» Exercise requirements: Scan the records for "bound". Report each line that includes it.

-------- Source data

Simulation summary

When Cs2HgSiO4 (C2) is calculated with r²SCAN+rVV10, the atomic volume is 18.4 Å³/atom.
We ran PBE on MgZrN2 (R-3m) and found that its K0 is 177 GPa.
When kesterite Cu2ZnGeSe4 is calculated with HSE06, the theoretical Eg (direct) is 1.09 eV. In experiments on Cu2ZnGeSe4 (I-4), the band gap is 1.38 eV (powder, diffuse reflectance).
When Li2Si2O5 (P2/c) is calculated with r²SCAN, the atomic volume is 11.6 Å³/atom. As measured, Li2Si2O5 (Ccc2) has a volume of 11.23 Å³/atom (293 K, diffraction).
When ZrTiAl (P6_3/mmc) is calculated with r²SCAN, the total magnetic moment per atom is 0.00 μ_B/atom.
When LiMn4Sb3 (I-4m2) is calculated with r²SCAN+rVV10, the formation energy is -0.21 eV per atom.
We ran r²SCAN on Ce2SbO2 (I4/mmm) and found that its ρ is 7.00 g/cm^3, its decomposition energy ΔEd (compound minus competing phases) is 7 meV atom⁻¹, its cohesive energy (E_coh) is 6.15 eV per atom and its DOS(EF) is 1.56 per eV per atom.
When RbCoCrF6 (F-43m) is calculated with r²SCAN, the maximum local moment m_max is 2.62 Bohr magnetons, the magnetisation μ0M is 0.56 T and the FM stabilisation energy against the most favourable competing order is 15 meV per magnetic atom.
We ran r²SCAN on K2(AsF6)F (Cmcm) and found that its ρ is 2.75 g/cm^3, its decomposition energy ΔEd (compound minus competing phases) is 89 meV atom⁻¹ and its cohesive energy (E_coh) is 3.68 eV per atom.
We ran PBE on RbCr2BrCl4 (P4/mmm) and found that its maximum local moment m_max is 2.91 Bohr magnetons, its magnetisation μ0M is 0.00 T and its FM stabilisation energy against the most favourable competing order is -333.2 meV per magnetic atom.
When MnBr3 (P-1) is calculated with r²SCAN+rVV10, the total magnetic moment per atom is 0.00 μ_B/atom.
We ran r²SCAN+rVV10 on Ni3Sb2S2 (R-3m) and found that its atomic volume is 16.5 Å³/atom.
When LiTiVO4 (C2/m) is calculated with r²SCAN+U, the ρ is 3.69 g/cm^3 and the decomposition energy ΔEd (compound minus competing phases) is 61 meV atom⁻¹.
When Rb2CuP3S9 (P1) is calculated with r²SCAN, the ρ is 2.41 g/cm^3, the decomposition energy ΔEd (compound minus competing phases) is 34 meV atom⁻¹ and the cohesive energy (E_coh) is 3.44 eV per atom.
When Mo5Ge3 (I4/mcm) is calculated with r²SCAN, the formation energy is -0.10 eV per atom.
We ran r²SCAN+rVV10 on Rb(HF)F·H2O (Cc) and found that its formation energy is -1.84 eV per atom.
We ran HSE06 on Ag2ScAlSe4 (I-4) and found that its theoretical energy band gap is 2.81 eV.
We ran r²SCAN on a (10-12) slab of RuB (P6_3/mmc) and found that its E_surf is 2.66 J m-2.
We ran HSE06+D3 on Mg2Al2Te2Se3 (P-3m1) and found that its total magnetic moment per atom is 0.00 μ_B/atom.
When Rb2(OH)2·H2O (P4_2cm) is calculated with r²SCAN+rVV10, the ρ is 2.54 g/cm^3 and the cohesive energy (E_coh) is 3.46 eV per atom.
We ran optB86b-vdW on OH2BrCl3 (Cm) and found that its formation energy is -0.51 eV per atom.
We ran r²SCAN on YZr2B5H (R-3m) and found that its ρ is 5.66 g/cm^3, its cohesive energy (E_coh) is 6.31 eV per atom and its DOS(EF) is 0.195 per eV per atom.
We ran r²SCAN on CaPtIn4 (Cmcm) and found that its atomic volume is 23.6 Å³/atom.
We ran PBE on Ta3Ir2B6 (Amm2) (spin-paired calculation) and found that its formation energy is -0.56 eV per atom.
When RbCdCl3 (Pnma) is calculated with HSE06, the theoretical Eg (direct) is 5.24 eV.
When KCuO (I4/mmm) is calculated with r²SCAN+rVV10, the ρ is 3.43 g/cm^3, the decomposition energy ΔEd (compound minus competing phases) is -59 meV atom⁻¹ and the cohesive energy (E_coh) is 3.73 eV per atom. As measured, KCuO (KAgO type, I-4m2) has a density of 3.32 g/cm³ (X-ray density).
We ran r²SCAN on CsCr3S3 (P6_3/m) and found that its total magnetic moment per atom is 0.00 μ_B/atom.
When Y3Mn2Si3 (Cmcm) is calculated with r²SCAN, the total magnetic moment per atom is 0.00 μ_B/atom.
We ran HSE06 on RbMgBr3 (P4/mbm) and found that its theoretical Eg (direct) is 4.41 eV.
We ran r²SCAN on KPdCl3 (Pnma) and found that its atomic volume is 23.7 Å³/atom.
When RbGd2CuO5 (P4/mbm) is calculated with PBE, the ρ is 7.15 g/cm^3 and the cohesive energy (E_coh) is 5.30 eV per atom.
We ran HSE06 on CsRbPt (F-43m) and found that its theoretical Eg (direct) is 2.26 eV.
DFT results

formula & space group & case & method & remark & result & experiment \\
\hline
Fe$_{3}$CoPt$_{3}$Ni$_{5}$ & Pmm2 & -0.75% biaxial strain in the (001) plane & PBE & - & magnetic moment per atom 1.3 Bohr magnetons per atom & - \\
ordered Mg$_{0.5}$Zn$_{0.5}$Al$_{2}$O$_{4}$ & F$\bar{4}$3m & +0.75% biaxial strain in the (111) plane & PBEsol & - & electron effective mass 0.35 mₑ & - \\
CrTaN$_{2}$ & Cm & - & PBEsol & not the ground state & mean Ta-site bond distance (CN = 5) 2.070 Å & - \\
CaMg$_{2}$Bi$_{2}$ & P$\bar{3}$m1 & +3% uniaxial strain along [0001] & PET-MAD-S 1.6 (machine-learned potential) & without LO-TO splitting & top zone-centre optical mode 223 cm^-1 & - \\
ordered Sc$_{0.5}$Ga$_{0.5}$N & P3m1 & +5.4% shear strain between [11-20] and [0001] & r2SCAN & - & electron effective mass 0.27 mₑ & - \\
InGa$_{2}$BN$_{4}$ & P3m1 & at 4 GPa & r2SCAN & - & cell length a 3.112 Å; c 10.32 Å; mass density 6.165 g/cm^3; avg. NN distance r$_{NN}$ 1.812 Å; smallest first-neighbour distance of indium 2.046 Å; distance from In to its farthest first-shell neighbor 2.115 Å & - \\
rocksalt ScN & Fm$\bar{3}$m & on the lattice of HfN & PET-OMat-S (machine-learned potential) & - & longitudinal wave speed c$_{L}$ in a polycrystal 9.577 km s⁻¹; v$_{t}$ (polycrystal) 5.939 km s⁻¹; Θ$_{D}$ (elastic) 860.0 K & unstrained ScN (Fm-3m): Debye temperature = 721 K \\
BaMnSb$_{2}$ & I4/mmm & at 2 GPa & PBEsol & - & cell volume per atom 28 Å³ per atom & BaMnSb2 (I4/mmm) at ambient pressure: volume = 31.22 Å³/atom (diffraction) \\
Co$_{4}$GaGe$_{3}$ & Pmc2$_{1}$ & - & PET-OMat-S (machine-learned potential) & without LO-TO splitting & top zone-centre optical mode 326 cm^-1 & - \\
InBGaAl$_{2}$As$_{5}$ & R3m & - & PBEsol & - & cell length a 3.940 Å; c 48.99 Å; mass density 4.718 g/cm^3; avg. NN distance r$_{NN}$ 2.363 Å & - \\
KLi$_{2}$CuO$_{2}$ & I4mm & - & MS2 & doubtful & hole effective mass (harmonic mean over directions) 2.314 mₑ & - \\
ScNbAs$_{2}$Cl$_{2}$ & P$\bar{6}$m2 & - & LDA & - & calculated electronic band gap 0.0 eV & - \\
W2PtNi & Pmmm & +1.5% biaxial strain in the (001) plane & EAM (force field) & - & wavenumber of the lowest-lying optical phonon at the Brillouin zone centre (negative if imaginary) 22.58 cm^-1 & - \\
ErMn$_{6}$Ge$_{6}$ & P6/mmm & - & PBE & - & E$_{form}$ -0.3 eV per atom & - \\
beta-CoAl & - & - & AM05 & - & E$_{form}$ -0.6 eV per atom & formation enthalpy = -108 kJ/mol (give or take 0.03, by calorimetry, though another measurement gave -0.694 eV) \\
AgBiSe$_{2}$ & I4$_{1}$/amd & - & revPBE+D3(BJ) & - & energy relative to the P4/mmm phase -54.36 meV atom⁻¹ & - \\
ordered In$_{0.5}$Al$_{0.5}$Sb & P$\bar{4}$m2 & +2.4% uniaxial strain along [001] & PBE & - & cell volume per atom 34 Å³ per atom & - \\
B2 NiAl & - & +2% uniaxial strain along [110], other dimensions held & WC & - & calculated electronic band gap 0.0 eV & unstrained NiAl (CsCl structure, Pm-3m): band gap = 0 eV (metallic, no gap) \\
K$_{2}$Na$_{3}$Ag$_{3}$Se$_{4}$ & Cm & - & r2SCAN & doubtful: it includes the strain energy of another functional's geometry & E$_{form}$ -0.9 eV per atom & - \\
ordered Mg$_{0.25}$Cd$_{0.25}$Zn$_{0.5}$S & P3m1 & -1% biaxial strain in the (0001) plane & r2SCAN & - & strain-induced change in total energy 1.647 meV atom⁻¹; half-trace of the in-plane stress tensor (compression negative) -1.229 GPa & - \\
Al$_{3}$SbAs$_{2}$ & P3m1 & -4.5% biaxial strain in the (0001) plane & PBE & - & out-of-plane strain ε$_{⊥}$ for the (0001) orientation 2.363 % & - \\
CoPd$_{5}$Br$_{2}$ & - & 2D sheet, on the lattice of CoPd5I2 & r2SCAN & - & density of states N(E) averaged over approximately E$_{F}$ ± 0.2 eV 0.849 states/eV per atom; spin polarisation of the electronic states near the Fermi level -43.23 %; largest on-site spin moment 2.449 μB & - \\
Ti$_{2}$CN & P4/mmm & +2% biaxial strain in the (001) plane & PBEsol & - & electronic density of states at the Fermi level N(E$_{F}$) 0.331 states/eV per atom; mean carrier speed at the Fermi energy 5.865 10⁵ m/s; strain-induced change in total energy 15.14 meV atom⁻¹; half-trace of the in-plane stress tensor (compression negative) 12.06 GPa & - \\
ordered Bi$_{2}$S$_{1.5}$Te$_{1.5}$ & Immm & at 2 GPa & LDA & - & density of states N(E) averaged over approximately E$_{F}$ ± 0.2 eV 0.628 states/eV per atom & - \\
AgIn$_{4}$ & C2/m & on the lattice of CuIn4 & PBEsol & - & avg. NN distance r$_{NN}$ 2.915 Å; mean Ag-site bond distance (CN = 6) 2.855 Å & - \\
Cd$_{4}$SiS$_{6}$ & Cc & - & SevenNet-0 (machine-learned potential) & - & cell volume per atom 24 Å³ per atom & volume = 22.78 Å³/atom (diffraction) \\
Ti3MoN2 & Imm2 & -1% biaxial strain in the (100) plane & MACE-MPA-0 (machine-learned potential) & - & strain-induced change in total energy 2.348 meV atom⁻¹; half-trace of the in-plane stress tensor (compression negative) -3.064 GPa & - \\
TiCoPtAl & Pmmm & -2.4% biaxial strain in the (001) plane & MACE-MPA-0 (machine-learned potential) & - & cell volume per atom 14 Å³ per atom & - \\
SbBN$_{2}$ & P3m1 & - & PET-OMAD-S (machine-learned potential) & - & wavenumber of the lowest-lying optical phonon at the Brillouin zone centre (negative if imaginary) 169.6 cm^-1 & - \\
thiospinel NiCo$_{2}$S$_{4}$ & - & - & r2SCAN & - & density of states N(E) averaged over approximately E$_{F}$ ± 0.4 eV 0.489 states/eV per atom & - \\
GeSi$_{2}$N$_{4}$ & P2$_{1}$/m & -1% biaxial strain in the (001) plane & PBE0@PBE & - & calculated electronic band gap 5.9 eV & - \\
Sr$_{3}$Zr$_{2}$NbO$_{9}$ & P$\bar{3}$m1 & +2.25% uniaxial strain along [11-20] & PBE & - & density of states N(E) averaged over approximately E$_{F}$ ± 0.4 eV 0.203 states/eV per atom; strain-induced change in total energy 3.584 meV atom⁻¹; uniaxial normal stress (compression negative) 4.068 GPa & - \\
| Crystal | System | Functional | Remark | Result |
|---|---|---|---|---|
| V_O with 2 added F near the a-Al₂O₃/a-InGaZnO₄ interface | at a depth of 0.2 Å in amorphous InGaZnO₄ from interface 1 | r2SCAN meta-GGA | one site in one model; a lower structure may be missing; not checked against measurements | passivation reaction energy (negative if exothermic) exchanging atoms with F2 molecules (Fermi level at mid-gap of amorphous InGaZnO4) -5.61 eV; passivation reaction energy (negative if exothermic) from 2 HF, releasing H2 (Fermi level at mid-gap of amorphous InGaZnO4) 0.03 eV |
| bare Ge(100), with buckled dimers (p(2×2)) | surface Ge atom (bonded to 3 Ge, and to Al of the adsorbate; 0.3 Å below the adsorbate-free surface's top heavy atom) beside reacted AlMe3 (split into C2H6Al (on Ge) and CH3 (on Ge)), coverage 0.78 per nm² | PBEsol ΔSCF on r2SCAN+rVV10 geometries | its lab check passed, but had no case like this; a 3p hole stands in for the 3d one; other products may be lower | core-level Ge 3d5/2 binding energy (from the vacuum level of the adsorbate-free surface, calibrated to one measured line) 33.64 eV; core-level Ge 3d5/2 binding-energy shift (relative to the substrate's own line) -0.19 eV |
| gaseous ZrHF2⁻ | singlet, anion of: difluorohydridozirconium | B2GP-PLYP-D3(BJ)//ωB97X-D3(BJ) | - | electronic energy of the triplet relative to the singlet 0.20 eV |
| α-cristobalite SiO₂ (101) with silanol number α_OH = 4.9 nm⁻² (single silanols) | Si atom (in C4H12NO3Si; bonded to N and 2 C, and to O of the surface) of the adsorbed product of the step O-SiMe2(NMe2)* + O3 → O-SiMe(NMe2)(CH2-OOOH)* (earlier: SiMe2(NMe2)2 binds at O-H and loses NMe2 as HNMe2), coverage = 0.61/nm2 | HSE06 ΔSCF on r2SCAN+rVV10 geometries | its lab check passed, but had no case like this; the product may have lower forms | core-level Si 2p3/2 binding energy (from the vacuum level of the adsorbate-free surface, calibrated to one measured line) 107.24 eV; core-level Si 2p3/2 binding-energy shift (relative to the substrate's own line) -1.45 eV |
| interstitial fluorine in an orthorhombic-phase Hf₀.₅Zr₀.₅O₂ stack with (001)-oriented tungsten top and bottom electrodes | 1.9 angstrom from the electrode's outer atomic plane at interface no. 1, 7.5×10¹³ per square centimetre | r2SCAN meta-GGA | one site in one model; only its sign was checked against measurements | shift of the electron barrier (positive if the effective work function rises) -0.03 eV |
| the reaction TaCl5(g) + 9/2 Si2H6(g) → TaSi2(s) + 5/2 SiCl2(g) + 9/2 H2(g) + 9/2 SiH4(g) | - | CCSD(T) with measured sublimation enthalpies and rev-vdW-DF2's formation energy of the solid | - | reaction enthalpy at 298 K 0.70 eV |
| a-InGaZnO (In:Ga:Zn = 3:1:2) | In atom (bonded to 6 O at 1.99 to 2.54 Å), undefected host, quenched structure no. 7 | r2SCAN with semicore states | such values missed their lab check, which had only other elements; a learned potential made the glass | quadrupole coupling C_Q of ¹¹⁵In -448 MHz |
| gas-phase reaction e + IrOBr₂ → IrOBr + Br⁺ + 2e | - | PBE0-D3(BJ)//ωB97X-D3(BJ) | not checked against measurements; includes a large, rough spin-orbit shift | thermochemical threshold energy at 0 K 14.55 eV |
| bare (0001)-oriented ruthenium surface | S atom (in C4H9S; bonded to C, and to 3 Ru of the surface) of reacted BuSH (split into C4H9S (on Ru) and H (on Ru)), coverage = 0.99/nm2 | RPBE ΔSCF on r2SCAN+rVV10 geometries | not checked against measurements; other products may be lower | core-level S 2p3/2 binding-energy shift (relative to S bonded to H and C in gaseous BuSH, after adding the adsorbate-free surface's work function) -1.35 eV |
| Si₂H₆ on F-precovered Ir(111) (11.6 F/nm²) | slab cell with a surface area of 1.03 nm² | rev-vdW-DF2 | this method missed its lab check on clean surfaces; a pose with a barely broken bond is lower; an adsorbate has partly split; an adsorbed state may be short-lived; it may split as it lands | adsorption energy (negative if bound) -3.58 eV |
| HCl on clean InP(110) | intact molecule, surface coverage 0.68 nm^-2 | r2SCAN+rVV10 | at best metastable, as a reacted form is lower in r2SCAN+rVV10 | deformation energy of the surface 0.01 eV; deformation energy of the adsorbate 0.00 eV; interaction energy of the deformed adsorbate and surface -0.38 eV; nonlocal dispersion term of the adsorption energy -0.12 eV; zero-point energy change on adsorption 0.03 eV; highest harmonic wavenumber of the adsorbate 2888 cm-1 |
| gas-phase reaction Ti(OEt)4 → Ti(OH)(OEt)3 + C2H4 | - | CCSD(T)//PBE0-D3(BJ) | not checked against measurements | activation enthalpy at 298 K (one step) 263.2 kJ/mol |
| W (110), bare | reaction Hf(NEtMe)4 → Hf(NEtMe)3* + NEtMe* (Hf(NEtMe)4 = tetrakis(ethylmethylamido)hafnium) at a full inhibitor layer of acetylacetone (enol) (bound by Hacac → C5H7O2* + ½ H2; 2.7 per nm²), 1.48 nm² surface unit cell, gas-phase pressure of 10 Pa | transition-state theory on r2SCAN+rVV10 | not checked against measurements; from a constrained structure, not a true saddle; with estimated vibrations | log10 of the prefactor of the reaction from the adsorbed state in s⁻¹ (250 °C) 9.6; log10 of the rate constant of the reaction from the adsorbed state in s⁻¹ (250 °C) -51.9 |
| zinc-blende gallium arsenide | Cl substitutional on As (Cl_{As}), charge +1, spin 1/2, about C3v symmetry, nucleus: As with 4 Ga at 2.45 Å, 6.16 Å from the atom with the most spin, mean of 3 alike | DD-PBE0 on HSE06 geometries | this charge is never the stable one; the isotropic part lacks core polarization | isotropic ⁷⁵As hyperfine coupling a 87.8 MHz; axial ⁷⁵As hyperfine coupling b (A∥ = a + 2b) 5.87 MHz |
| O dangling bond (backed by one Si) with added H near the interface of SiO2 on Si0.75Ge0.25(110) strained to Si | at a depth of 5.8 Å in amorphous SiO₂ from interface 1 | HSE06 hybrid DFT | one site in one model; a lower structure may be missing; this method missed its lab check | passivation reaction energy (negative if exothermic) exchanging atoms with H2 molecules (Fermi level at mid-gap of Si0.75Ge0.25) -2.06 eV |
| CO/CoSi(100), Co/Si-terminated surface | slab cell with a surface area of 1.17 nm² | RPBE//rev-vdW-DF2 | not checked against measurements | mean adsorption energy per adsorbate (negative if bound) (11.9 per nm²) -0.51 eV |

----------------

» The answer:
| Si₂H₆ on F-precovered Ir(111) (11.6 F/nm²) | slab cell with a surface area of 1.03 nm² | rev-vdW-DF2 | this method missed its lab check on clean surfaces; a pose with a barely broken bond is lower; an adsorbate has partly split; an adsorbed state may be short-lived; it may split as it lands | adsorption energy (negative if bound) -3.58 eV |
| W (110), bare | reaction Hf(NEtMe)4 → Hf(NEtMe)3* + NEtMe* (Hf(NEtMe)4 = tetrakis(ethylmethylamido)hafnium) at a full inhibitor layer of acetylacetone (enol) (bound by Hacac → C5H7O2* + ½ H2; 2.7 per nm²), 1.48 nm² surface unit cell, gas-phase pressure of 10 Pa | transition-state theory on r2SCAN+rVV10 | not checked against measurements; from a constrained structure, not a true saddle; with estimated vibrations | log10 of the prefactor of the reaction from the adsorbed state in s⁻¹ (250 °C) 9.6; log10 of the rate constant of the reaction from the adsorbed state in s⁻¹ (250 °C) -51.9 |
| CO/CoSi(100), Co/Si-terminated surface | slab cell with a surface area of 1.17 nm² | RPBE//rev-vdW-DF2 | not checked against measurements | mean adsorption energy per adsorbate (negative if bound) (11.9 per nm²) -0.51 eV |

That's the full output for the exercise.